Cambodian Couture: Phnom Penh Meets Paris Fashion

The 25 creations selected by Cambodian designer Lim Keopiseth for his fashion show at the French Cultural Center on Friday night included the 20 items that earned him first prize at the Saint-Etienne Design Biennial in France last November.

The week-long festival, which attracted an estimated 500,000 people, involved artists and designers from more than 80 countries who competed in fields ranging from fine arts and architecture to furniture and car design.

In the fashion show category, Lim Keopiseth faced participants from 15 countries, ranging from Japan to Canada.

The 10 Cambodian models, still jet-lagged after traveling 36 hours to get to Saint-Etienne, presented his creations. They were accompanied by Cambodian traditional and modern music mixed with Western pieces. Since Lim Keopiseth was awarded first prize, his fashion show was staged five times during the festival.

He had just three months to prepare his collection for the festival. “I decided to get inspiration from modern art since Saint-Etienne (festival) is in the vanguard of arts and design,” he said.

Still, the Cambodian designer drew inspiration from an ancient legend, adopting “Silk for Princess Nagi” as the theme for his collection. According to a Cambodian legend, the country was borne out of the marriage between a dragon-princess, or nagi, and a foreign king. The story goes that she held the tail of a serpent to cross an expanse of water. This has led to the tradition of having the groom hold the tail placed at the bottom of his bride’s dress upon entering their bedroom after the wedding.

Lim Keopiseth’s white wedding dress in the fashion show spirals down in a serpentine motion, ending with the traditional tail. It took six women one month to embroider it with minute, tube-shaped beads, silver thread and crystals on silk, he said. As a result, the dress weighs 2.5 kg.

In an evening gown made of fuchsia, purple and Indian-rose squares linked by mother-of-pearl buttons, the traditional tail becomes a train.

Lim Keopiseth’s collection takes silk beyond woven fabric. A strapless evening gown with a flared skirt is made of thousands of silk cocoons, left in their natural pale and deep yellow colors, flattened and sewn on fabric in classic geometric patterns.

Lim Keopiseth studied at the “Chambre syndicale de la haute couture parisienne,” one of France’s oldest fashion design schools, and spent his internship at the world-renowned fashion house Ungaro Couture.

Using Keo as his label, he has set up his studio and shop in Phnom Penh with his father Sylvain Lim, a fashion designer who worked for years for the major designers in Paris.

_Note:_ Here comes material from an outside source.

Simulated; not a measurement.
{"formula": "MoTe2", "space_group": "P6_3/mmc", "property": "point defect", "of": {"defect": "Nb on Mo's site"}, "method": {"name": "HSE06 supercell at one k-point, with the atoms relaxed from where r²SCAN+rVV10 left them after a search in PBEsol, and corrected for its size, with r²SCAN+rVV10's changes of energy in a larger supercell of 114 atoms", "program": "VASP 6.6.1, with our DFT code for the band gap and the permittivities, and pydefect 0.10.1 for the correction", "known_error": "Only two deep acceptors' levels were checked, which were 0.06 and 0.13 eV deeper than measured; those tests had no larger supercell and no relaxation in the hybrid."}, "notes": ["Charges from +1 to −1 were calculated, in a supercell of 54 atoms whose images lie 10.6 Å apart. There, at one mean-value k-point, away from Γ, VASP relaxed nine defect structures with PBEsol, and then, with r²SCAN+rVV10, the best at each charge that the defect held. A relaxation stops, often at its first step in the second functional, once it is predicted to gain under 4 meV more in the first or 8 meV in the second, and that gain is counted. One that runs out of steps may have up to 50 meV left. The size correction (after Kumagai and Oba) uses a static permittivity of 9 to 20 by axis.", "Where Nb has a partly filled d or f shell, its levels are less sure, since its starting structures and spins are r²SCAN's, and a hybrid too can misplace such a shell.", "Only the nearest neighbours are listed, so longer bonds may be left out.", "The remaining notes are on the crystal's structure and ground state.", "Without spin–orbit coupling, a narrow gap in r²SCAN+rVV10 of a compound of Sb, Te, Hg or Tl can be too wide as well as too narrow."], "caution": "Some of these results are doubtful; see the notes after them.", "structure": {"cell": {"a": 3.542, "c": 14.18}, "sites": [["Mo", "2c", "1/3", "2/3", 0.25], ["Te", "4f", "1/3", "2/3", 0.6234]], "relaxed_in": "r²SCAN+rVV10", "starting_structure": "a measured one from the Crystallography Open Database"}, "values": {"host_band_gap_eV": 1.21, "stable_charges": [0, -1], "transition_levels": [{"charges": "0/-1", "above_valence_band_eV": null, "below_conduction_band_eV": null}]}, "ground_state": {"method": "r²SCAN+rVV10", "program": "our DFT code", "energy_above_hull_meV_per_atom": 0, "magnetic_order": "none"}, "notes_on_the_results": {"notes": ["VASP then relaxed the perfect cell and two of the defect's structures in HSE06, on the same lattice but without dispersion forces. The perfect cell's atoms moved by up to 0.02 Å, which gained 0.18 eV, and the defect's structures were given the same moves beforehand. The valence-band top is the perfect cell's highest level, moved by r²SCAN's step from its k-point to the true top. The gap of 1.21 eV is HSE06's by our DFT code on r²SCAN's structure, plus the 0.02 eV by which relaxing widened it at the cell's k-point. These values leave out spin–orbit coupling, which narrows the ground state's gap by 0.02 eV.", "A carrier is widely spread in the hybrid. In so small a cell its exchange with itself and the size correction then make its level too deep, so that isn't settled. In our tests such acceptors came out 0.15 to 0.35 eV deeper than measured.", "With r²SCAN+rVV10, VASP also relaxed the states that are stable or nearly so in a larger supercell, of 114 atoms whose images lie 15.4 Å apart, and corrected them likewise. That changed their energies by −0.03 eV at 0 and −0.06 eV at −1. HSE06 wasn't run in that cell, and its energies at those charges are given the same changes.", "As the Fermi level rises through the gap, the defect's charge goes from 0 to −1. (0/−1) isn't settled, and came out 0.20 eV above the valence-band top and 1.01 eV below the conduction-band bottom. No positive state was found to be stable in the gap.", "Counting from the valence-band top, the study from r²SCAN+rVV10's energies, in HSE06's gap of 1.19 eV on r²SCAN's structure, has (0/−1) shallow, about 0.076 eV from the valence-band top by a hydrogen-like model.", "At a charge of 0, with one unpaired electron and 73% of the atoms' spin on six Mo and one Nb, it has 6 Te at 2.75 Å, where Mo had 6 Te at 2.70 Å. At a charge of −1, it has 6 Te at 2.75 Å, where Mo had 6 Te at 2.70 Å.", "The defect's own relaxation in HSE06 gained 0.00 eV at 0 and 0.00 eV at −1. At a charge of 0 a carrier has a wide orbital, which in so small a cell gains up to 0.09 eV too much by exchange with itself, so it may be bound that much less.", "The following capture's numbers are only for information, and aren't settled, since its level isn't. At a charge of 0 the defect can capture an electron from the conduction-band bottom, which frees 1.01 eV. The atoms then move, by 0.4 amu^½ Å in mass-weighted distance, and give 0.01 eV to phonons, so the emission peaks at 1.00 eV. They relax too little within the cell for the phonons' energy to be told from noise, but by a classical estimate the band is 0.06 eV wide at half its height at 300 K. The two states' parabolas cross 21.9 eV up, which is the classical barrier to capture without light. Any error in HSE06's gap passes into these energies."]}, "run_times": {"this_property": ["Our DFT code, r²SCAN single point, 2 runs (6 atoms): 9 s (363 k-points) and 11 s (98 k-points) on 4 vCPUs.", "Our DFT code, r²SCAN single point with band energies, 3 runs (6 atoms): from 5 s (243 k-points, bands at 14 k-points) to 10 s (243 k-points, bands at 91 k-points) on 4 vCPUs, summing to 21 s.", "Our DFT code, HSE06 single point with band energies (6 atoms, 128 k-points, bands at 3 k-points): 39 s on 16 vCPUs (AMD EPYC).", "Our DFT code, HSE06 single point (6 atoms, 128 k-points): 21 s on 16 vCPUs (AMD EPYC).", "Our DFT code, r²SCAN DFPT Γ-point phonons, permittivity and Born charges with their ground state (6 atoms, 243 k-points, 243-point k-mesh for the density and further k-points of its own for the field's response): 24 s on 16 vCPUs (AMD EPYC).", "pydefect, finite-size charge corrections, 12 runs: 2 to 4 s each on 4 vCPUs, summing to 27 s.", "Its runs, timed or not, include those on the perfect crystal, and the semilocal search for the defect's structures."]}}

They create both haute couture and ready-to-wear clothes.

But it is not his father’s influence that led Lim Keopiseth into that field. Sylvain Lim was in France when the Khmer Rouge took over the country in 1975. Lim Keopiseth, who was two years old at the time, was in Cambodia with his mother.

Sylvain Lim lost track of his family. In 1987 he advertised on television to find his son. He discovered that most of his family had been killed, including his wife, and that his sister-in-law had cared for Lim Keopiseth all these years.

Father and son had to wait until 1991 to finally meet. Lim Keopiseth moved to Paris in 1995. “I was interested in hotel interior design,” he said. “But you have to know at least four languages to get into that field. So I turned to fashion design because I wanted to get into something that changes all the time.”